Miss Charlotte’s (4193 Minnesota Ave., NE; 202-397-8517) is a long way from Johnny’s Half Shell—a different world even if it’s in the same city. Its signature crab cake (four ounces $7.45, six ounces $9.70) is served in a Styrofoam container, and unlike the $32.50 version at Johnny’s, no lobbyist is going to bring a client to try it. But it sure is good: lump meat and backfin mixed with mayo and mustard, molded into thick, fist-size patties, and dunked in hot oil. The outsides are a gorgeous light amber and curiously dimpled (for more surface crunch); the insides are creamy.
The $28 short ribs at Central Michel Richard are separated from their bones, cooked at low heat for 72 hours, and finished on the stove. The slow cooking produces meat of incomparable lusciousness. Kerry Britt at KBQ Real Barbecue (12500-B1 Fairwood Pkwy., Bowie; 301-352-8111) achieves a similar effect with his marvelous brisket ($10.29 with two sides), which he smokes for hours until the meat is somewhere between liquid and solid. The thick slices are flanked by your choice of sides (we like the smoky, sweet beans). Meat this cheap is seldom this good.

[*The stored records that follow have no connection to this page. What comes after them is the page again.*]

DFT results

According to rVV10, WTeSe4 (P2/m) has a volume of 26.2 Å³/atom.
According to hybrid DFT (HSE06), Ge5C (P2_1) (+1.5% uniaxial strain along [010]) has a volume of 17.2 Å³/atom.
According to DFT (r2SCAN), Fr3ScF6 (I4/m) has a volume of 23.2 Å³/atom.
At the SOGGA level, Heusler TiCo2Al (Fm-3m) shows a volume of 11.9 Å³/atom.
At the hybrid DFT (HSE06) level, the potassium sodium silver telluride K3Na2AgTe3 (Amm2) shows a volume of 32.3 Å³/atom.
According to CHGNet 0.3.0+D3(BJ) (machine-learned potential), Ga3InP3As (R3m) (-0.5% biaxial strain in the (0001) plane) has a volume of 21.8 Å³/atom.
At the PET-MAD-S 1.6 (machine-learned potential) level, the magnesium cadmium sulfide MgCd3S4 (I-42m) shows a volume of 24.6 Å³/atom.
At the DFT (PBEsol) level, GaAl3PAs3 (Cm) (-0.5% biaxial strain in the (010) plane) shows a volume of 22.0 Å³/atom.
At the DFT (r2SCAN) level, TaSnSe2 (P-6m2) shows a volume of 23.7 Å³/atom.
At the optB88-vdW level, Mg2Cd2S3Te (R3m) shows a volume of 27.1 Å³/atom.
At the PET-OMat-S (machine-learned potential) level, the palladium boride PdB (Cmcm) (remark: doubtful: it relaxed to a cell whose proportions differ from the given one's by over 8%) shows a volume of 10.8 Å³/atom.
According to WC, NaKRbCsS2 (Pmm2) has a volume of 31.3 Å³/atom.
According to rVV10, SnHfS2Te2 (P3m1) has a volume of 27.4 Å³/atom.
According to MACE-MPA-0+D3(BJ) (machine-learned potential), the tin oxide Sn2O3 (C2/m) (+2% biaxial strain in the (001) plane) has a volume of 15.5 Å³/atom.
According to DFT (r2SCAN), In3AsN2 (Cmc2_1) has a volume of 19.0 Å³/atom.
According to MACE-MPA-0 (machine-learned potential), the mercury zinc selenide Hg2ZnSe3 (Imm2) has a volume of 28.3 Å³/atom.
At the MACE-MPA-0 (machine-learned potential) level, the Ir-Cu-Zn compound Ir2CuZn5 (I4/mmm) shows a volume of 13.8 Å³/atom.
According to DFT (PBEsol), the rubidium thallium niobium selenide RbTl2NbSe4 (I-42m) (at 1 GPa) has a volume of 29.8 Å³/atom.
According to DFT (PBEsol), the Cd-Zn-Sn compound CdZnSn (P6_3mc) has a volume of 22.1 Å³/atom.
At the r2SCAN+D3(BJ)+SOC level, Sn3NbS2Se6 (P3m1) shows a volume of 23.9 Å³/atom.
At the DFT (LDA) level, the Y-Ag-Cu compound Y2AgCu (P4/mmm) shows a volume of 20.9 Å³/atom.
According to DFT (PBEsol), NbO2 (C2/m) has a volume of 13.0 Å³/atom. Experimentally, NbO2 (I41/a) has a volume of 11.59 Å³/atom (diffraction).
At the SevenNet-l3i5 (machine-learned potential) level, the Ti-Cu compound TiCu7 (Fm-3m) shows a volume of 12.5 Å³/atom.
At the DFT (LDA) level, GaSeI (C2/m) shows a volume of 29.7 Å³/atom.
{"compound": "PtNi2O6", "space_group": "P-31m", "method": "r2SCAN+rVV10", "density [g/cm³]": 7.29, "energy above competing phases [meV/atom]": 50, "cohesive energy [eV/atom]": 4.48}
{"compound": "TcBaSi", "space_group": "P4/nmm", "method": "optB86b-vdW", "density [g/cm³]": 6.00, "energy above competing phases [meV/atom]": 112, "states at Fermi level [per eV per atom]": 1.29}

Blustery evenings are perfect for lingering over a big pot of moules à la marinière—mussels steamed in white wine and showered with parsley—with a baguette and blond ale. It’s hard to beat the tiny bivalves served for $19.95 at the French bistro Café du Parc, but the plumper Prince Edward Island specimens ($16) swimming in aromatic broth at Granville Moore’s (1238 H St., NE; 202-399-2546) come close. And they’re even sweeter Mondays between 5 and 7, when a shareable portion is $10.

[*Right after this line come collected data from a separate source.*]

Crystal & Symmetry & Theory & ΔHf [eV/atom] & experimental value \\
\hline
In2 Ni1 Sn1 & P-3m1 & r2SCAN & -0.11 & - \\
Mg1 Se1 & P42/mnm & HSEsol & -1.38 & Mg1 Se1 (NaCl type (B1), Fm-3m): formation enthalpy -272 kJ/mol (298 K) \\
As9 Fe2 La8 & C2/m & r2SCAN & -1.52 & - \\
Mn2 Sb1 Sn1 & P-6m2 & r2SCAN & -0.14 & - \\
BaPt4Au & Cmmm & r2SCAN & -0.53 & - \\
Li1 Na2 Sb1 & P63/mmc & r²SCAN+rVV10 & -0.63 & - \\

A $29.50 bowl of shrimp ’n’ grits, bringing together head-on shrimp, house-made andouille sausage, and sweet-onion ravigote, is the most popular dish at Jeff Buben’s Vidalia. A few blocks away, a humbler rendition of the low-country specialty appears most Thursdays at C.F. Folks (1225 19th St., NW; 202-293-0162), a feisty downtown lunch institution. The shrimp aren’t as photogenic, the sausage isn’t house-made, and instead of ravigote there’s a white-wine sauce, but it’s a tasty, generous plate for $11.95.
The $17 appetizer of fried Ipswich clams at the seafood restaurant Kinkead’s is close to perfect: The clams are crisp, chewy, greaseless, and accompanied by house-made tartar sauce and frizzled lemon slices. At the much more casual Georgetown fish shack Tackle Box (3245 M St., NW; 202-337-8269), fried clams—full-belly in summer—also make a stellar appearance in a pile with tartar sauce or in a made-for-the-restaurant bun as a clam roll (each $12).